What you need to do:
Answer these questions from the passage below on rumors about African mercenaries.
(a) Which five countries does the writer say the rumored mercenaries are most likely from?
(b) What did Al Jazeera dub the story of a plane full of soldiers sent from Harare to Tripoli?
(c) Whose column in the Guardian UK are readers told to check out?

Passage:
════
Elsewhere, other Al Jazeera and international journalists who although tweeting in their personal capacity, tweet the news and again they repeat this ‘mercenaries are coming from Africa’ line. One has to wonder whether we’re looking at the same map when we speak of Africa or is this some journo code-speak ordinary people are not privy to?Rumors have also been doing the rounds about these ‘African mercenaries’ and it seems that they are most likely from Chad, Niger, Nigeria, Tunisia and Guinea. Not the Congo, not Somalia and not Zimbabwe as some wild speculations claimed. Yes, there was no plane full of soldiers dispatched from Harare to Tripoli at 1 a.m on Sunday morning – any well-educated Zimbabwean could have told these international journalists tweeting in their personal capacity that this ‘witness account’, as dubbed by Al Jazeera, was untrue. Of course AJE is only the messenger so you can’t be blamed for what you can’t verify and I don’t blame you. But since this is an open letter I may as well post some advice for other inquiring minds who’ll stumble on my blog. For starters soldiers are not mercenaries, our history of mercenaries is mainly from the apartheid era, Mozambique’s civil war and the Angolan war when White South Africans and White Zimbabweans (some of them were former Rhodesian soldiers) would use Zimbabwe as temporary base but they did not operate in Zimbabwe. Secondly today in Zimbabwe we have thugs (don’t often use guns but often beat and rape) not mercenaries (skilled hit-men like Simon Mann (Equatorial Guinea plot)) that are busy with their own electoral campaign of violence, thirdly our thugs have no knowledge of Libyan terrain and finally Zimbabwe doesn’t speak French, but no amount of @’ing international journos on twitter could kill this rumor. But as untruths die in time, I sincerely hope that this untruth will die sooner rather than later.(Checkout David Smith’s column in the Guardian UK)
════
Provided information:
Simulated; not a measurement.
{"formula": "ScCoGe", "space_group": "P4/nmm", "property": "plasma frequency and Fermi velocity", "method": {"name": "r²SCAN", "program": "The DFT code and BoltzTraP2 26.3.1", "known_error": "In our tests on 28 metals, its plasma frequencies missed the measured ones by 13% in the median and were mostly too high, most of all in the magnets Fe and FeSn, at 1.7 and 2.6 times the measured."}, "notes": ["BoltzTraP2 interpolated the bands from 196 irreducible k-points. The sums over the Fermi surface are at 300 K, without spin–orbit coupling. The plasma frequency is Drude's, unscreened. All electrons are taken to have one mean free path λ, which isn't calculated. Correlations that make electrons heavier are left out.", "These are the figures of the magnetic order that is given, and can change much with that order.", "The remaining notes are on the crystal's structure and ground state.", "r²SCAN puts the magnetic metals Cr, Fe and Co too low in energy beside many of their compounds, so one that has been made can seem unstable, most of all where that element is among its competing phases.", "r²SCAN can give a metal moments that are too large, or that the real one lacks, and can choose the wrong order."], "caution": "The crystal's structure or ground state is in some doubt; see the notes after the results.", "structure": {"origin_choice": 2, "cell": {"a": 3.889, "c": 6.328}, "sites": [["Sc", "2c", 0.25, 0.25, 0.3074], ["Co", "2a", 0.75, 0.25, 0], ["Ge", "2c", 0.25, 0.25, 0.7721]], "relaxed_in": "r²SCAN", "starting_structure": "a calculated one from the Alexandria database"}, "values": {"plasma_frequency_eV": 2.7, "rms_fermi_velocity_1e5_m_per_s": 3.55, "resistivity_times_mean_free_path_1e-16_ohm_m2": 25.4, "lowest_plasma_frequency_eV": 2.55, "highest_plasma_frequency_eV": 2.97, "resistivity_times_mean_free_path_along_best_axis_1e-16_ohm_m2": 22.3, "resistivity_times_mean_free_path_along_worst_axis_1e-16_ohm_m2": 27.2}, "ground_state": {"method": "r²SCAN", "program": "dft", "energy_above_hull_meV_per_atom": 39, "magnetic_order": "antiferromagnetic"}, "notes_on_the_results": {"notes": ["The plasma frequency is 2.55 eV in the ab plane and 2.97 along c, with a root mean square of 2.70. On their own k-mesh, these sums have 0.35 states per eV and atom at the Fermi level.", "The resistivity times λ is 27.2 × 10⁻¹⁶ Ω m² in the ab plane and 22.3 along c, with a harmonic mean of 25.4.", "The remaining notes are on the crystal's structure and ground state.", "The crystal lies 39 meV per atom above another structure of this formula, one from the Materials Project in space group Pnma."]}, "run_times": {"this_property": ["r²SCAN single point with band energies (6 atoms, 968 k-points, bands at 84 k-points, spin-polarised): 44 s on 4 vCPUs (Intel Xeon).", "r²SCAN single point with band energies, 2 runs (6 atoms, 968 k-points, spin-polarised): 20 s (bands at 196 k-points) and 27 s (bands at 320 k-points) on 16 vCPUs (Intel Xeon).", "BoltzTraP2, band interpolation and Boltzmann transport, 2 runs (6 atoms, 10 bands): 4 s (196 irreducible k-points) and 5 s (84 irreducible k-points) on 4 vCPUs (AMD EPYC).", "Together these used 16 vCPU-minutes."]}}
════
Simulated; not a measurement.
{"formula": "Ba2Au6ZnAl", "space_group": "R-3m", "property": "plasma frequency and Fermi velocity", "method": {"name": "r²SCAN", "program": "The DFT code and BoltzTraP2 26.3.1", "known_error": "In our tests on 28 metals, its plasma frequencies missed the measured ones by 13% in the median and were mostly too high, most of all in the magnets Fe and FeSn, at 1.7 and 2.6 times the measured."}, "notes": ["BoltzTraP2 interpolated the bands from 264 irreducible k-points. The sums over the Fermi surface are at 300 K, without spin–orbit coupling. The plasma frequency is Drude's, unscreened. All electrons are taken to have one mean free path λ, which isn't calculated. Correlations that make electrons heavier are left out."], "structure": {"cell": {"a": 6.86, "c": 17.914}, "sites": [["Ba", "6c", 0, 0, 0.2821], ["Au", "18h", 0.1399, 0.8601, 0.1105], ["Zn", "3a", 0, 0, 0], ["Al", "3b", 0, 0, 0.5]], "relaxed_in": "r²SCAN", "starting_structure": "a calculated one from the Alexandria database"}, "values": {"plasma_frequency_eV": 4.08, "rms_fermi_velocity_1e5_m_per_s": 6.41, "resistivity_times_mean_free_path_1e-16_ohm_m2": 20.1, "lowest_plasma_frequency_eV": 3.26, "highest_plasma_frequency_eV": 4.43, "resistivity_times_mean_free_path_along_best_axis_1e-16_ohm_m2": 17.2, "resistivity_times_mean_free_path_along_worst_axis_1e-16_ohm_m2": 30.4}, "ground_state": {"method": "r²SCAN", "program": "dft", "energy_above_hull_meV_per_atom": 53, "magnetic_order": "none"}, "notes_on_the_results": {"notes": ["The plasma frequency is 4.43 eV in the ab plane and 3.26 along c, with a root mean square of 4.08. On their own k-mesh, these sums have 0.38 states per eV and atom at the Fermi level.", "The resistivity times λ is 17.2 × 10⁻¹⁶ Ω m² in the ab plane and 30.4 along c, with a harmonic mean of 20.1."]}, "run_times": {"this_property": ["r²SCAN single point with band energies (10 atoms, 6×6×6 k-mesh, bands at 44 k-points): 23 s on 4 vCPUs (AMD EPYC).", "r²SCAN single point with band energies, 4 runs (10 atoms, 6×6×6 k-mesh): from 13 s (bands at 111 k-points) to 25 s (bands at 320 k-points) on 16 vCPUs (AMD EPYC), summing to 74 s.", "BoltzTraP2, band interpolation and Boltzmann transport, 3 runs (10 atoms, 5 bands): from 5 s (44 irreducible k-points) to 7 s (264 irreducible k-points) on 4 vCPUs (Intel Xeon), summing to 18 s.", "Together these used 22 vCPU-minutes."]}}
════
The answer:
(a) Chad, Niger, Nigeria, Tunisia and Guinea.
(b) A "witness account."
(c) David Smith's.